Italo Calvino says that the delight you take
in a city is not through the wonders it offers but in the answer it gives to a
personal question. I remember the moment when I first said aloud “This is where
I want to live.” Barcelona became an ultimate destination right from that first
visit. Eventually, I was able to make my home here and have lived for years now
in the Raval, Jean Genet's Barrio Chino, right in the heart of the old city,
with its diverse and dense immigrant population. Only now, as I look back on my
work as a writer, do I begin to glimpse the question Barcelona must have
answered for me. A sociologist, an architect or urban planner, looking at the
city from when the Romans settled it as Barcino, through its political and
commercial development in the Middle Ages, to the rich texture left by
Modernism, might analyse the city's magnetic attraction for tourists today. For
me, Barcelona has become overlaid by memories of people and events so that
certain corners now speak in my own voice. Gaudí, Picasso and Lorca have become
personal experiences here but so has “the grandmother of Barcelona”, who for
6,000 years lay under three metres of soil until she was unearthed under the
parking lot of the Boquería, the city's central market, right next to my home
some 4 or 5 years ago.
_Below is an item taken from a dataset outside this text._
Computed values

Within r2SCAN+rVV10, TlCuPu$_2$Se$_4$ (Cmcm, orthorhombic) is found to have a DOS effective mass m$_d$* of the conduction band of 6.2 m₀, an effective density of states in the conduction band at 300 K of 3.9e+20 per cm³, a separation between the lowest conduction band and the next one of the same spin of 0.00 eV, an effective hole mass of 2.1 m₀, a hole DOS effective mass of 2.4 m₀ and an effective valence band density of states (300 K) of 9.3e+19 per cm³.

AuCu₄Er (F4̄3m) was studied in r2SCAN, where its plasma energy ħω_p equals 3.71 eV, its rms Fermi velocity ⟨v_F²⟩^(1/2) equals 3.69 ×10⁵ m/s and its product of resistivity and mean free path equals 15.5 ×10⁻¹⁶ Ω m².

Ba$_2$MgCl$_6$ (P2$_1$/c, monoclinic) was studied in r2SCAN+rVV10 shifted to the HSE06 gap, where its direct optical absorption onset E$_{onset}$ at 1 μm⁻¹ equals 7.07 eV, its calculated energy difference ΔE (absorption onset minus band gap) equals 0.08 eV, its direct optical absorption onset E$_{onset}$ at 10 μm⁻¹ equals 7.33 eV, its direct-transition absorption coefficient α(589 nm) equals 0.00 per μm and its ideal solar conversion efficiency of a 0.5 micron thick PV cell without phonon-assisted absorption equals 0.0 %.

BiGaTeO$_6$ (P-31c, trigonal) was studied in r2SCAN, where its mean Bader effective charge Q$_B$ of Bi equals 2.13 e, its mean Bader effective charge Q$_B$ of Ga equals 2.02 e, its mean Bader effective charge Q$_B$ of Te equals 3.42 e and its mean Bader effective charge Q$_B$ of O equals -1.26 e.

This Neolithic overtone to modern Barcelona has taken
its place alongside the mad escapade of Columbus finally being able to show off
his “New World treasures” to the Catholic Kings right here in the square
outside the Tinell, the terrible consequence of the liquidation of the Jewish
Call in the Gothic quarter, the ravages of Spain's Civil War, the long
dictatorship and Barcelona's solidarity today with refugees. In this paper, I
show how inadvertently through my work I have explored the question Barcelona
put to me, answering a need to understand myself and all of us as part of an
evolution that will continue even after we are no longer here to see it.